Students are taught how to skim the chapter to get an overall view and then each cohort member focuses in on a portion of the chapter and becomes an “expert” in the subject matter. Students are not allowed to read from their notes, but must present the material adlib using their own words.

POPP staff regularly checks to see if students have their flash cards, three-ring binders containing all their handouts, and spiral notebook containing their notes. The art of note-taking, which is essential for police officers to master, is difficult for English Language Learners, which comprises the majority of our POPP students. Tutors and staff are constantly encouraging students to take notes during class to improve their skill level.

The article ends with the following statement:

“ECHSs (and POPP) seem to offer a simple solution: just incorporate college courses into high school. In fact, the reality of ECHSs (and POPP) is much more complex and much more promising.”
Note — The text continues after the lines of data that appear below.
Relaxed structures from a DFT study of Zr(NEtMe)4 adsorbed on a free monolayer of MoS2

They can include metastable forms and reference structures, such as a clean host or a free molecule. Learned potentials proposed many of the starting structures, and made any amorphous part.

A slab (C12H32Mo16N4S32Zr), relaxed in r2SCAN+rVV10 with the first atom held:
97
Lattice="12.6927 0 0 -6.3464 10.9922 0 0 0 27" pbc="T T F"
S 1.587 0.916 5
S 4.762 0.915 5.005
S 7.932 0.919 5.005
S 11.105 0.916 5.004
S 0 3.667 5.003
S 3.173 3.666 5.003
S 6.347 3.665 5.005
S 9.519 3.667 5.005
S -1.589 6.416 5.008
S 1.585 6.415 5.008
S 4.758 6.415 5.006
S 7.933 6.414 5.01
S -3.174 9.161 5.008
S -0.003 9.162 5.007
S 3.171 9.162 5.007
S 6.344 9.161 5.007
Mo 0.001 1.834 6.556
Mo 3.175 1.831 6.555
Mo 6.344 1.834 6.561
Mo 9.521 1.835 6.559
Mo -1.587 4.582 6.56
Mo 1.585 4.581 6.56
Mo 4.761 4.582 6.559
Mo 7.932 4.581 6.562
Mo -3.174 7.329 6.566
Mo -0.002 7.329 6.564
Mo 3.171 7.33 6.563
Mo 6.345 7.329 6.563
Mo -4.762 10.079 6.56
Mo -1.589 10.08 6.564
Mo 1.585 10.078 6.56
Mo 4.758 10.078 6.563
S 1.589 0.921 8.11
S 4.756 0.921 8.127
S 7.935 0.92 8.112
S 11.109 0.919 8.117
S 0 3.663 8.117
S 3.174 3.659 8.107
S 6.344 3.664 8.115
S 9.522 3.666 8.116
S -1.587 6.411 8.12
S 1.585 6.412 8.12
S 4.757 6.414 8.117
S 7.93 6.412 8.122
S -3.176 9.165 8.117
S -0.002 9.163 8.114
S 3.169 9.163 8.12
S 6.344 9.162 8.117
H -5.063 10.397 10.454
H 5.682 4.917 10.599
H 0.545 1.655 10.659
H 7.934 2.699 10.655
H 2.041 3.617 10.687
H 3.999 4.427 10.695
H -1.928 8.346 10.657
H 0.909 9.887 10.668
H 7.24 0.627 10.943
H -0.244 7.964 11.011
H 7.777 4.396 11.108
C 4.943 4.412 11.237
H -3.55 9.886 11.196
C -4.405 10.554 11.323
N 2.364 0.946 11.426
C 0.637 10.662 11.398
C 1.208 1.813 11.528
C 7.825 3.379 11.502
C -1.214 8.173 11.466
N 5.332 3.061 11.563
C 1.573 3.282 11.615
H 0.685 3.893 11.779
N -0.766 10.628 11.751
Zr 4.343 1.278 11.978
H -1.525 7.28 12.014
H 8.724 3.305 12.12
H 4.827 5.032 12.143
H -4.967 10.231 12.214
C 6.582 3.034 12.316
H 1.284 10.516 12.28
H 0.605 1.525 12.407
H 2.265 3.481 12.44
C -1.15 9.381 12.397
H 6.724 2.027 12.741
H -2.127 9.52 12.877
H 6.511 3.711 13.185
H -0.446 9.163 13.218
N 4.173 1.262 14.042
H 2.146 1.726 14.097
H 6.082 0.445 14.345
H 3.399 3.846 14.626
C 3.006 1.721 14.775
C 5.281 0.925 14.914
H 5.718 1.795 15.424
C 3.16 3.109 15.396
H 2.762 0.998 15.571
H 4.965 0.216 15.695
H 2.238 3.417 15.894
H 3.96 3.129 16.138

A slab (C12H32Mo16N4S32Zr), relaxed in r2SCAN+rVV10 with the first atom held:
97
Lattice="12.6927 0 0 -6.3464 10.9922 0 0 0 27" pbc="T T F"
S 1.587 0.916 5
S 4.766 0.918 4.995
S 7.94 0.916 5.002
S 11.112 0.917 5.006
S 0.003 3.665 5.003
S 3.177 3.669 4.997
S 6.351 3.668 4.998
S 9.527 3.665 5.001
S -1.581 6.415 5.004
S 1.592 6.417 5.004
S 4.762 6.413 5.004
S 7.939 6.417 5
S -3.17 9.163 5.003
S 0.006 9.162 5.004
S 3.178 9.162 5.007
S 6.349 9.162 5.004
Mo 3.176 1.835 6.547
Mo 0.006 1.834 6.561
Mo 6.352 1.835 6.552
Mo 9.524 1.834 6.558
Mo -1.581 4.582 6.559
Mo 1.59 4.582 6.555
Mo 4.764 4.58 6.557
Mo 7.94 4.583 6.552
Mo -3.168 7.331 6.559
Mo 0.005 7.33 6.559
Mo 3.178 7.329 6.563
Mo 6.351 7.327 6.557
Mo -4.756 10.078 6.56
Mo -1.582 10.08 6.555
Mo 1.591 10.079 6.561
Mo 4.764 10.077 6.562
S 1.599 0.921 8.113
S 4.76 0.924 8.102
S 7.934 0.921 8.115
S 11.109 0.919 8.116
S 0.006 3.668 8.115
S 3.171 3.661 8.108
S 6.358 3.667 8.105
S 9.523 3.667 8.113
S -1.582 6.415 8.115
S 1.591 6.412 8.116
S 4.765 6.409 8.117
S 7.938 6.413 8.114
S -3.166 9.164 8.113
S 0.002 9.163 8.114
S 3.177 9.162 8.119
S 6.35 9.156 8.111
H -6.166 10.92 10.282
H 4.687 3.918 10.407
H 5.221 2.263 10.646
H -4.613 9.029 10.648
H -1.866 10.503 10.622
H 0.873 2.276 10.861
H -0.14 10.761 10.893
H -0.862 2.022 11.087
H 2.462 4.497 11.136
C 4.85 3.148 11.178
C 0.334 0.237 11.332
C -1.053 10.337 11.344
C 0.127 1.734 11.449
H -0.918 9.248 11.405
H 6.845 3.9 11.579
C -4.531 9.384 11.688
N 3.584 2.834 11.818
N -4.705 10.821 11.785
H 5.901 10.697 11.905
C 5.942 3.629 12.133
C 2.793 4.021 12.074
H -3.548 9.08 12.062
H 7.402 8.845 12.274
H 0.207 2.059 12.492
Zr 3.18 0.954 12.614
H 3.349 4.78 12.643
N -1.367 10.955 12.614
H 1.9 3.776 12.653
H 5.621 4.504 12.701
H 6.199 2.835 12.838
H 6.99 0.055 13.196
H -0.072 8.634 13.458
C -0.34 10.789 13.623
C -0.283 9.386 14.221
H 5.822 0.517 14.427
H 0.651 0.457 14.51
N 2.548 1.33 14.526
H 4.279 2.476 14.677
H -1.238 9.138 14.687
H 0.5 9.317 14.978
C 1.302 1.012 15.188
C 3.429 2.18 15.312
H 0.77 1.924 15.503
H 2.913 3.119 15.574
H 1.443 0.394 16.085
H 4.449 0.58 16.357
C 3.964 1.531 16.585
H 4.69 2.184 17.074
H 3.162 1.337 17.299

A slab (C12H32Mo16N4S32Zr), relaxed in r2SCAN+rVV10 with the first atom held:
97
Lattice="12.6927 0 0 -6.3464 10.9922 0 0 0 27" pbc="T T F"
S 1.587 0.916 5
S 4.756 0.913 4.996
S 7.935 0.911 4.995
S 11.107 0.914 4.997
S -0.001 3.662 5.001
S 3.169 3.662 5
S 6.343 3.664 4.99
S 9.521 3.662 4.996
S -1.585 6.41 5.003
S 1.583 6.41 5.003
S 4.758 6.412 4.997
S 7.932 6.414 4.995
S -3.174 9.158 4.997
S 0 9.155 5.002
S 3.172 9.157 4.999
S 6.346 9.16 4.997
Mo 6.347 1.832 6.545
Mo 7.93 4.579 6.545
Mo -0.001 1.828 6.555
Mo 3.172 1.829 6.556
Mo 9.52 1.829 6.552
Mo -1.588 4.577 6.556
Mo 1.585 4.578 6.557
Mo 4.759 4.578 6.551
Mo -3.175 7.326 6.554
Mo -0.001 7.326 6.561
Mo 3.173 7.325 6.554
Mo 6.345 7.329 6.553
Mo -4.76 10.076 6.553
Mo -1.587 10.075 6.553
Mo 1.586 10.074 6.555
Mo 4.761 10.075 6.553
S 1.582 0.913 8.117
S 4.767 0.918 8.102
S 7.931 0.918 8.105
S 11.107 0.911 8.113
S -0.001 3.656 8.11
S 3.174 3.663 8.111
S 6.346 3.662 8.104
S 9.511 3.663 8.103
S -1.59 6.409 8.116
S 1.587 6.41 8.116
S 4.761 6.409 8.109
S 7.929 6.407 8.105
S -3.176 9.158 8.105
S -0.002 9.161 8.115
S 3.175 9.157 8.105
S 6.349 9.164 8.11
H -1.729 3.245 10.468
H 3.289 0.805 10.617
H 4.42 8.24 10.577
H -2.391 10.174 10.591
H -4.358 7.776 10.699
H 2.757 10.898 10.657
H 2.437 2.655 10.918
H 0.429 4.07 10.887
H 6.131 8.238 10.977
H 10.452 1.682 11.1
H 2.405 9.229 11.103
H -2.679 8.061 11.155
C -2.951 10.889 11.209
C 11.07 2.555 11.318
C 5.142 8.485 11.369
N -0.236 2.184 11.523
C -3.689 7.933 11.548
C 2.607 10.224 11.504
N -4.244 10.383 11.602
C 0.573 3.369 11.726
N 5.083 9.874 11.763
C 2.049 3.052 11.857
H 4.028 0.131 12.082
Zr 0.263 0.237 12.069
H 2.621 3.948 12.101
H 1.719 10.55 12.05
H 10.648 3.066 12.199
H -3.694 7.031 12.164
H 4.932 7.812 12.217
C -4.132 9.144 12.364
C 3.829 10.224 12.417
H 2.244 2.318 12.648
H 0.224 3.913 12.622
H -5.113 8.909 12.809
H 10.283 0.227 12.87
H -3.446 9.282 13.217
H 3.647 9.535 13.259
N 0.225 0.353 14.138
H 0.399 2.423 14.236
H 5.987 9.343 14.378
C 0.451 1.562 14.909
H 2.616 1.47 14.956
C 6.338 10.187 14.979
H -5.46 9.851 15.521
H -0.367 1.694 15.637
C 1.785 1.595 15.654
H 5.562 10.396 15.731
H 1.914 2.546 16.176
H 1.849 0.799 16.397

A slab (C12H32Mo16N4S32Zr), relaxed in r2SCAN+rVV10 with the first atom held:
97
Lattice="12.6927 0 0 -6.3464 10.9922 0 0 0 27" pbc="T T F"
S 1.587 0.916 5
S 4.758 0.918 5.005
S 7.931 0.919 5.005
S 11.102 0.917 5
S -0.001 3.666 5
S 3.172 3.665 5.005
S 6.345 3.666 5.006
S 9.519 3.667 5.005
S -1.587 6.413 5.002
S 1.584 6.412 5.002
S 4.758 6.411 5.003
S 7.931 6.412 5.003
S -3.173 9.161 5.001
S 0 9.163 5.003
S 3.17 9.161 5.001
S 6.345 9.159 5.001
Mo -0.002 1.83 6.551
Mo 3.171 1.832 6.559
Mo 6.344 1.834 6.56
Mo 9.52 1.835 6.56
Mo -1.586 4.582 6.559
Mo 1.584 4.58 6.559
Mo 4.758 4.582 6.561
Mo 7.932 4.581 6.56
Mo -3.175 7.329 6.556
Mo -0.001 7.331 6.558
Mo 3.171 7.328 6.556
Mo 6.344 7.329 6.558
Mo -4.761 10.077 6.555
Mo -1.587 10.078 6.559
Mo 1.586 10.078 6.559
Mo 4.759 10.077 6.555
S 1.583 0.916 8.113
S 4.757 0.916 8.117
S 7.931 0.921 8.113
S 11.107 0.916 8.114
S 0 3.657 8.105
S 3.171 3.665 8.117
S 6.345 3.666 8.117
S 9.521 3.668 8.119
S -1.587 6.419 8.114
S 1.584 6.416 8.116
S 4.757 6.415 8.116
S 7.93 6.414 8.113
S -3.175 9.162 8.108
S -0.001 9.162 8.117
S 3.176 9.158 8.107
S 6.345 9.161 8.113
H -1.097 4.818 10.288
H 1.406 4.62 10.366
H 2.359 10.508 10.513
H -1.995 9.658 10.64
H -3.201 6.949 10.724
H 1.2 8.415 10.915
H -3.999 8.511 10.917
H 2.919 8.079 11.012
H -0.37 2.682 11.347
H 10.575 2.884 11.427
C -1.04 4.754 11.39
C -3.715 7.596 11.439
C 1.386 4.797 11.454
C 2.099 8.608 11.53
H -0.51 10.073 11.494
C 2.383 10.108 11.528
C -1.524 9.693 11.635
H 2.238 5.437 11.698
C -1.167 3.285 11.786
H -1.919 5.296 11.761
H 8.059 7.099 11.759
H 1.556 3.824 11.938
N 0.153 5.429 11.865
H 3.368 10.325 11.944
H 1.638 10.64 12.125
H -2.079 10.436 12.229
N -1.494 8.405 12.287
C -2.811 7.896 12.632
H -1.13 3.166 12.871
N 1.882 8.046 12.851
Zr 0.034 7.184 12.969
H -2.683 6.972 13.221
H 3.911 7.655 13.283
H -3.328 8.601 13.307
C 3.023 8.131 13.731
H 3.296 9.166 13.971
H 0.65 4.216 14.219
H 2.02 5.242 14.649
H 2.804 7.623 14.671
N -0.252 6.732 14.967
C 1.158 4.701 15.053
H -1.431 8.473 15.116
H 1.535 3.929 15.726
C -1.094 7.635 15.732
C 0.222 5.64 15.792
H -1.99 7.13 16.126
H -0.631 5.065 16.192
H -0.553 8.056 16.593
H 0.741 6.052 16.673

The free adsorbate (C12H32N4Zr), relaxed in r2SCAN+rVV10:
49
C12H32N4Zr
Zr -0.034 -0.201 -0.217
C 2.905 2.957 -0.209
C 1.407 2.682 -0.106
N 0.974 1.488 -0.799
C 1.071 1.564 -2.243
H 3.474 2.11 0.178
H 3.212 3.13 -1.242
H 3.171 3.845 0.367
H 0.855 3.558 -0.49
H 1.132 2.576 0.948
H 0.594 0.687 -2.707
H 0.56 2.453 -2.646
H 2.106 1.58 -2.611
C -1.188 1.352 3.548
C -1.255 0.061 2.733
N -0.136 -0.129 1.833
C 1.124 -0.384 2.508
H -1.115 2.217 2.885
H -0.325 1.362 4.215
H -2.082 1.464 4.164
H -1.33 -0.794 3.426
H -2.172 0.06 2.136
H 1.48 0.476 3.091
H 1.907 -0.613 1.775
H 1.055 -1.245 3.191
C -2.371 2.173 -0.587
C -2.934 0.839 -1.047
N -2.001 -0.257 -0.877
C -2.61 -1.517 -1.256
H -1.498 2.46 -1.176
H -2.066 2.127 0.463
H -3.121 2.959 -0.682
H -3.855 0.621 -0.48
H -3.247 0.917 -2.102
H -1.916 -2.348 -1.109
H -2.91 -1.528 -2.315
H -3.512 -1.725 -0.661
C 0.378 -4.248 -1.167
C 0.679 -3.129 -0.172
N 1.059 -1.866 -0.781
C 2.325 -1.92 -1.48
H 0.026 -5.141 -0.648
H 1.269 -4.523 -1.732
H -0.388 -3.936 -1.881
H 1.469 -3.471 0.519
H -0.209 -2.96 0.454
H 2.289 -2.544 -2.383
H 3.124 -2.324 -0.838
H 2.627 -0.917 -1.789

We have learned much during the first two years POPP has been in operation. We continue to learn more about our students and how best to serve their needs and best teach them those skills vital to their success. “Knowing that most low-income students live in stressful environments, successful ECHSs (and POPP) provide frequent advising, support, and problem solving.” (Rosenbaum and Becker, pp. 20)


On Thursday, December 8, POPP will host the first-ever “Women’s Fitness Challenge”, which will test the physical fitness of all POPP females against the female “Jack La Lane”, aka Roberta Weintraub. Those POPP women who outscore Roberta in push-ups and sit-ups, complete the running events, and score at or above the 50% mark on the LAPD PFQ (physical fitness qualification) test will receive a special prize. Chief Beck and Assistant Chief Mac Arthur have been invited to the event and we are hopeful they can make time in their busy schedules to attend.

We have added a reading component to our Winter writing lab and have chosen the book, “The Things They Carried”. We are in the process of obtaining a classroom set, so if anyone has a spare copy of this book, we will gladly accept it as a charitable donation to POPP.